What the task requires —
According to the mailing list thread on directory changes during a duplicity backup, at what time of day has Phil always run the backups of the logs and results directories?

Text passage —

Re: Directory changes when mid-backup?

duplicity-talk mailing list
Thanks Edgar.

I think I understand - so duplicity walks over each folder, and
retrieves separate file lists for each folder in turn.  (Rather than
walking the whole nested directory structure and producing a single
structure of all files and directories in one go?).

So if there was a race condition where duplicity retrieves the list of
files in a folder, but then a delete sneaks in before each file is archived, will it
handle this, or will the surprise of the now missing file cause it to
fall over?

Thanks for the help and sorry for labouring the point :-)


edgar.soldin--- via Duplicity-talk writes:

> Phil,
>
> afair duplicity just iterates over the source folder, matches against in/exclusions and backs up what it finds. given that, it would depend on if the folder in which the file is located is processed already or not whether the file will be backed up as deleted or as is.
>
> hope that makes sense.. ede/duply.net
>
> On 11/4/2020 12:52, Phil via Duplicity-talk wrote:
>> Thanks Oliver - this largely answers my question.
>>
>> For deletes (where read locking isn't a thing) - will duplicity just
>> ignore any files that are deleted in-between file directory structure
>> retrieval and access time for actual archiving (rather than error because an
>> expected file is now missing)?
>>
>> (I'm assuming that the directory structure is snapshot up-front before any
>> archiving starts, otherwise I imagine constant re-interrogating of the
>> filesystem would lead to a whole host of race conditions in very
>> actively written-to directories - eg if a new large-enough file was written every n seconds the backup
>> might never end!)
>>
>>
>> Oliver Dunk writes:
>>
>>> Hi Phil,
>>>
>>> I asked a similar question a few months ago which might interest you: https://lists.nongnu.org/archive/html/duplicity-talk/2020-06/msg00003.html
>>>
>>>  On 3 Nov 2020, at 11:18, Phil via Duplicity-talk <[hidden email]> wrote:
>>>
>>>  Hi,
>>>
>>>  I've been using duplicity for a while to backup daily changing
>>>  directories of logs and results.
>>>
>>>  I have always done this in the dead of night and locked the processes
>>>  which would usually write to the parent directory being backed up for the
>>>  duration of the backup.

Entries supplied —
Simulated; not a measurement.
{"formula": "AgCuS", "space_group": "Cmcm", "property": "spontaneous polarisation and its reversal", "method": {"name": "the symmetry of the structure as r²SCAN relaxed it, within 0.03 Å", "program": "dft", "known_error": "A shallow polar well can be lost in this method, as that of SbSI, a real ferroelectric, was in our tests."}, "notes": ["The remaining notes are on the crystal's structure and ground state.", "r²SCAN puts Cu's and Ag's filled d levels too high, so such a compound's gap is typically 0.6 to 1.1 eV too narrow, and can close."], "structure": {"cell": {"a": 3.93, "b": 6.767, "c": 8.273}, "sites": [["Ag", "4a", 0, 0, 0], ["Cu", "4c", 0, 0.4708, 0.25], ["S", "4c", 0, 0.8072, 0.25]], "relaxed_in": "r²SCAN", "starting_structure": "a measured one from the Crystallography Open Database"}, "values": {"spontaneous_polarisation_μC_per_cm2": 0}, "ground_state": {"method": "r²SCAN", "program": "dft", "energy_above_hull_meV_per_atom": 17, "magnetic_order": "none"}, "notes_on_the_results": {"notes": ["The polar starting structure relaxes into one that isn't polar, and so has nothing to reverse.", "The remaining notes are on the crystal's structure and ground state.", "The crystal's relaxation began in space group Cmc2_1 with 6 atoms in the primitive cell, and ended within 0.03 Å of the higher symmetry of space group Cmcm."]}}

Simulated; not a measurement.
{"formula": "CuTeF6", "space_group": "P-1", "property": "magnetic ground state among collinear orders", "method": {"name": "r²SCAN+U (U = 3 eV on Cu)", "program": "dft", "known_error": "It can choose the wrong order, or give one to a crystal that really has none, and on three antiferromagnets of divalent Cu in our tests, r²SCAN with a U made the strongest coupling 1.3 to 1.9 times the measured one. Its competing phases and elements may have used one too. Put on one zero, their energies agreed within 0.13 meV per atom in nine of ten, but about one magnetic run in fifty ended in another state."}, "notes": ["The moments are spins alone, and a site's is that within a sphere whose radius is about 0.4 of its atom's shortest bond.", "A label such as F2 counts that element's sites, in the structure's order.", "The values with spin–orbit coupling rest on a further run, with no atom moved and the spins started along c. All the others leave it out.", "In our tests on five chlorides and bromides, the gap in r²SCAN with a U was up to 1.5 eV too narrow. We have tested no fluoride, whose gap may be several eV too narrow.", "With a U, an order of the d orbitals can distort a crystal far more than it really does."], "caution": "Some of these results are doubtful; see the notes after them.", "values": {"magnetic_order": "antiferromagnetic", "kind_of_order_is_decided_in_this_method": true, "net_moment_μB_per_formula_unit": 0.0, "site_moments_μB": {"Cu": [0.8, -0.8], "F2": [0.04, -0.04]}, "with_spin_orbit": {"sizes_of_spin_moments_μB": {"Cu": 0.8}}, "without_it_on_the_same_k_points": {"sizes_of_spin_moments_μB": {"Cu": 0.8}}, "list_of_orders": [{"order": "the ground state's order (spins opposed in all of the Cu–Cu pairs at 5.15 Å, half at 5.27 Å, none at 5.57 Å, none at 5.69 Å and all at 5.74 Å)", "energy_meV_per_magnetic_atom": -5.6}, {"order": "spins opposed in all of the Cu–Cu pairs at 5.15 Å, half at 5.27 Å, all at 5.57 Å, none at 5.69 Å and none at 5.74 Å", "energy_meV_per_magnetic_atom": -5.5}, {"order": "spins opposed in none of the Cu–Cu pairs at 5.15 Å, all at 5.27 Å, none at 5.57 Å, all at 5.69 Å and none at 5.74 Å", "energy_meV_per_magnetic_atom": -5.3}, {"order": "spins opposed in none of the Cu–Cu pairs at 5.15 Å, none at 5.27 Å, all at 5.57 Å, all at 5.69 Å and all at 5.74 Å", "energy_meV_per_magnetic_atom": -4.4}, {"order": "parallel spins", "energy_meV_per_magnetic_atom": 0}]}, "structure": {"cell": {"a": 5.148, "b": 5.263, "c": 5.566, "alpha": 63.34, "beta": 64.61, "gamma": 60.79}, "sites": [["Cu", "1a", 0, 0, 0], ["Te", "1h", 0.5, 0.5, 0.5], ["F", "2i", 0.1182, 0.3817, 0.75], ["F", "2i", 0.2352, 0.893, 0.2406], ["F", "2i", 0.3883, 0.7536, 0.7485]], "relaxed_in": "r²SCAN+U (U = 3 eV on Cu)", "starting_structure": "a calculated one from the Alexandria database"}, "ground_state": {"method": "r²SCAN+U", "program": "dft", "energy_above_hull_meV_per_atom": 119}, "notes_on_the_results": {"notes": ["By their coarse meshes of k-points, the list's energies can be several meV off.", "The crystal's relaxation began in space group R-3 with 8 atoms in the primitive cell, and didn't keep that symmetry.", "Spins are opposed in all of the Cu–Cu pairs at 5.15 Å and in half at 5.27 Å. The spins form alternating (100) layers, 4.3 Å apart.", "This is the lowest state found from 13 collinear starts. The list's distances and energies, per Cu, are from rougher runs with fewer k-points, on the structure relaxed from parallel spins. With the full k-points, and relaxed only where that promised a gain, this state lies 5.6 meV per Cu below parallel spins. Relaxing this order promised next to no gain, so its structure is the one to which the parallel start relaxed. The list leaves out further states, from −3.7 up.", "The electrons with a U may settle in several states, and this is the lowest that a search found in this cell. The orbitals with a U have less symmetry than the starting structure, and the atoms were free to follow. A run that starts from free atoms' orbitals, with high parallel spins, ends instead in a metal. Before DFT's relaxation, which may have begun from a structure that a learned potential had relaxed, that lies 32 meV per atom above the lowest state that a search of the orbitals finds."]}}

["O", 0.9442, 0.6016, 0.7879], ["O", 0.5606, 0.0784, 0.6792], ["O", 0.0208, 0.2735, 0.6444], ["O", 0.1877, 0.4077, 0.6063], ["O", 0.0369, 0.7538, 0.7076], ["O", 0.6016, 0.1699, 0.8838], ["O", 0.3742, 0.3739, 0.9856], ["O", 0.5172, 0.9714, 0.9273], ["O", 0.7524, 0.4626, 0.6027], ["O", 0.0128, 0.316, 0.5599], ["Zr", 0.5098, 0.272, 0.4911], ["O", 0.2153, 0.0873, 0.8232], ["O", 0.5934, 0.6373, 0.6038], ["Si", 0.9726, 0.4369, 0.5308], ["O", 0.2613, 0.9427, 0.5281], ["Zr", 0.1982, 0.8579, 0.7057], ["O", 0.5226, 0.202, 0.9594], ["O", 0.2144, 0.7512, 0.4744], ["O", 0.9814, 0.6917, 0.9552], ["O", 0.1902, 0.1727, 0.5982], ["O", 0.3403, 0.0705, 0.8925], ["Zr", 0.932, 0.8335, 0.6565], ["Si", 0.4461, 0.3703, 0.6607], ["Si", 0.9013, 0.0008, 0.5635], ["O", 0.6127, 0.1323, 0.592], ["O", 0.7864, 0.4943, 0.9559], ["O", 0.0417, 0.3515, 0.8196], ["O", 0.4885, 0.0689, 0.4714], ["O", 0.9695, 0.6777, 0.8628], ["O", 0.2509, 0.5928, 0.8484], ["O", 0.1092, 0.7768, 0.5467], ["O", 0.0018, 0.958, 0.8181], ["Si", 0.5467, 0.2682, 0.8499], ["O", 0.2431, 0.5556, 0.9548], ["O", 0.8626, 0.3657, 0.4395], ["Zr", 0.8864, 0.3006, 0.6861], ["Zr", 0.4539, 0.9652, 0.529], ["Zr", 0.7042, 0.0374, 0.6428], ["O", 0.7989, 0.7106, 0.6757], ["O", 0.8351, 0.1274, 0.5502], ["O", 0.806, 0.89, 0.8523]]}, "definitions": "The barrier for holes is the channel's valence edge less the insulator's, and that for electrons is the insulator's conduction edge less the channel's. By our own rule, the glass's valence edge passes over one filled level for every 20 anions, which in oxides usually puts it 0.2 to 0.7 eV under the highest, and with nitrogen can put it further. Its conduction edge passes over up to as many empty levels that are spread over fewer than ten atoms.", "run_times": ["r²SCAN and HSE06 on the channel's crystal in our DFT code (8 atoms): 26 s on 16 vCPUs (Intel Xeon).", "melt, quench and vibrations of the glass with PET-MAD, 6 runs (108 atoms): 3,154 to 3,234 s each on 4 vCPUs (AMD EPYC).", "r²SCAN relaxation of the glass in our DFT code, 6 runs (108 atoms): 109 to 678 s each on 16 vCPUs (AMD EPYC, Intel Xeon).", "levels of the glass in our DFT code, once with HSE06 and twice with dielectric-dependent PBE0, 6 runs (108 atoms): 219 to 726 s each on 16 vCPUs (AMD EPYC, Intel Xeon).", "melt and quench of the insulator on the channel with PET-MAD, 10 runs (224 atoms): 966 to 2,004 s each on 16 vCPUs (AMD EPYC, Intel Xeon).", "r²SCAN relaxation of the stack in our DFT code, 10 runs (224 atoms): 88 to 419 s each on 16 vCPUs (AMD EPYC, Intel Xeon)."]}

Answer for the task —
In the dead of night.